Stocks edge up in mixed market
NEW YORK (AP) — Stocks managed a moderate advance yesterday, staying afloat as signs of strength in corporate takeover activity, jobs and overseas markets allowed investors to stomach a sharp rise in wholesale inflation.Wall Street still displayed nervousness, however, selling off briefly after former Federal Reserve Chairman Alan Greenspan rekindled investors’ woes about subprime mortgages. The knee-jerk dip was illustrative of how jittery the markets are now, recoiling when reminded that no one yet knows the extent to which weak areas of economy, notably the struggling housing market and haemorrhaging subprime lenders, will hurt overall growth in the months ahead.
Trading was erratic at other points in the session, but most investors chose to buy up bargains following a 242-point drop in the Dow Jones industrials on Tuesday and a 57-point recovery on Wednesday that suggested the market is holding above the index’s 12,000 mark — at least for now.
“There’s some optimism because the market had fallen quite a bit and it showed resilience yesterday, which is encouraging,” Ed Peters, chief investment officer at PanAgora Asset Management Inc. in Boston, adding that the sentiment could shift on the Consumer Price Index’s release today.
“Some days the pessimists win, some days the optimists win.
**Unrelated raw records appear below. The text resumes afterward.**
First-principles data

Ho2AlS (R-3m) by r2SCAN+rVV10 (remark: 4f moments left out) => total magnetic moment per atom 0.00 Bohr magnetons per atom
Cu2CdSnSe3S (Cm) by r2SCAN+rVV10 => total magnetic moment per atom 0.00 Bohr magnetons per atom
NaBa3N (P63/mmc) by DFT-r2SCAN (remark: the magnetic order is undecided) => total magnetic moment per atom 0.09 Bohr magnetons per atom
NaLaNb4O12 (I4/mmm) by r2SCAN+rVV10 => total magnetic moment per atom 0.00 Bohr magnetons per atom
perovskite TlMnF3 by DFT-r2SCAN => total magnetic moment per atom 0.00 Bohr magnetons per atom
Au2TeSe2 (C2/m) by r2SCAN+rVV10 => total magnetic moment per atom 0.00 Bohr magnetons per atom
NaPbF3 (R3c) by DFT-r2SCAN => total magnetic moment per atom 0.00 Bohr magnetons per atom
Zr3In (Pm-3m) by r2SCAN+rVV10 => total magnetic moment per atom 0.00 Bohr magnetons per atom
GeS2 (P63mc) by optB86b-vdW => total magnetic moment per atom 0.00 Bohr magnetons per atom
TiAuGa2 (P4/mmm) by DFT-r2SCAN => total magnetic moment per atom 0.00 Bohr magnetons per atom
Y3NiZn3Ge2 (P-62m) by DFT-r2SCAN => total magnetic moment per atom 0.00 Bohr magnetons per atom
Ba8In8O19 (Cm) by DFT-HSE06 => total magnetic moment per atom 0.00 Bohr magnetons per atom
HfCuSi (Pnma) by DFT-r2SCAN => total magnetic moment per atom 0.00 Bohr magnetons per atom
A15 Nb3Sb by DFT-r2SCAN => total magnetic moment per atom 0.00 Bohr magnetons per atom
MnRhZn6 (P4/mmm) by DFT-r2SCAN => total magnetic moment per atom 0.00 Bohr magnetons per atom
AgAlTeS (Cc) by r2SCANh => total magnetic moment per atom 0.00 Bohr magnetons per atom
Zn2HfO4 (C2/m) by r2SCAN0 => total magnetic moment per atom 0.00 Bohr magnetons per atom
CsMgSbTe3 (Cmc21) by r2SCAN+rVV10 => total magnetic moment per atom 0.00 Bohr magnetons per atom
ZnSnN2 (P3m1) by DFT-r2SCAN => total magnetic moment per atom 0.00 Bohr magnetons per atom
VSCl (C2/m) by r2SCAN+rVV10 => total magnetic moment per atom 0.67 Bohr magnetons per atom
Nd2SBr2 (R-3m) by rev-vdW-DF2 (remark: 4f moments left out) => total magnetic moment per atom 0.00 Bohr magnetons per atom
Ca2Zn17 (R-3m) by DFT-r2SCAN => total magnetic moment per atom 0.00 Bohr magnetons per atom
NdYI3 (C2/m) by r2SCAN+rVV10 (remark: 4f moments left out) => total magnetic moment per atom 0.00 Bohr magnetons per atom
Na5Fe3As2O10 (P1) by r2SCAN+U => total magnetic moment per atom 0.00 Bohr magnetons per atom
NbW4 (C2/m) by DFT-r2SCAN => total magnetic moment per atom 0.00 Bohr magnetons per atom
Ti3PtN (R-3c) by DFT-r2SCAN => total magnetic moment per atom 0.00 Bohr magnetons per atom
Bi2(SeO3)3 (P21/c) by r2SCAN+rVV10 => total magnetic moment per atom 0.00 Bohr magnetons per atom
NbCu (Cmcm) by DFT-r2SCAN => total magnetic moment per atom 0.00 Bohr magnetons per atom
NaCu3TiSe4 (P-43m) by DFT-HSE06 => total magnetic moment per atom 0.00 Bohr magnetons per atom
Mg3SeS2 (P-3m1) by r2SCAN+rVV10 => total magnetic moment per atom 0.00 Bohr magnetons per atom
Er3RuC4 (Immm) by DFT-r2SCAN (remark: 4f moments left out) => total magnetic moment per atom 0.00 Bohr magnetons per atom
brownmillerite Sr2In2O5 (Ima2) by DFT-PBEsol => total magnetic moment per atom 0.00 Bohr magnetons per atom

The market goes back and forth.”
A bidding battle for commodities exchange CBOT Holdings Inc. also gave stocks a lift. Despite the cooling economy, merger and acquisition activity has been surging, leading some investors to believe that problems in some sectors haven’t seeped into the stronger areas of the economy.
According to preliminary calculations, the Dow rose 26.28, or 0.22 percent, to 12,159.68. The Dow is 627 points below its closing high of 12,786.64, reached February 20.
Broader stock indicators were also higher. The Standard & Poor’s 500 index gained 5.10, or 0.37 percent, to 1,392.28, and the Nasdaq composite index advanced 6.96, or 0.29 percent, to 2,378.70.
Bonds fell slightly as stocks rose. The yield on the benchmark 10-year Treasury note was at 4.53 percent, lower than 4.54 percent late Wednesday.
The dollar was mixed against other major currencies, and gold prices rose.
Stocks briefly retreated after Greenspan said at a conference in Boca Raton, Florida, that the troubles in mortgage lenders are not yet spilling into the broader economy, but could if home prices see another substantial decline.
There was also a short pullback in stocks ahead of the Philadelphia Fed’s manufacturing index, which showed that the region’s manufacturing growth slowed in March.
Wall Street had expected activity to increase.
Earlier, the New York Fed had also reported a steep deceleration in its March manufacturing growth.
The manufacturing reports came amid the Labour Department’s Producer Price Index for February, which jumped by 1.3 percent, twice the amount the market was forecasting.
But investors largely shrugged off the reports yesterday, not shocked that manufacturing is retreating and hopeful that even though inflation is high, economic weakness could compel the Fed to lower rates.
“People should be thinking that the odds of the Fed cutting rates are pretty slim this year, but there seems to be this dogged optimism, or blind hope, that that will happen,” Peters said.
The Fed meets next week to decide whether to adjust short-term interest rates. It is expected to keep rates on hold, but any statement that indicates policymakers might raise or lower rates later in the year could move stocks.
Though the market has steadied itself since Tuesday’s drop, market watchers aren’t discounting the possibility of more seesawing as new data trickles in and as investors try to get a sense of how widespread the problems facing subprime lenders are.
Subprime lenders make loans to people with poor credit; rising defaults in those loans have helped trigger the market’s recent plunges.
“We haven’t hit bottom yet, so we’re going to get these pretty violent swings,” said Barry James, president and chief executive of James Investment Research Inc. “But we don’t see this as the beginning of a big bear market yet. We think this just a normal correction.”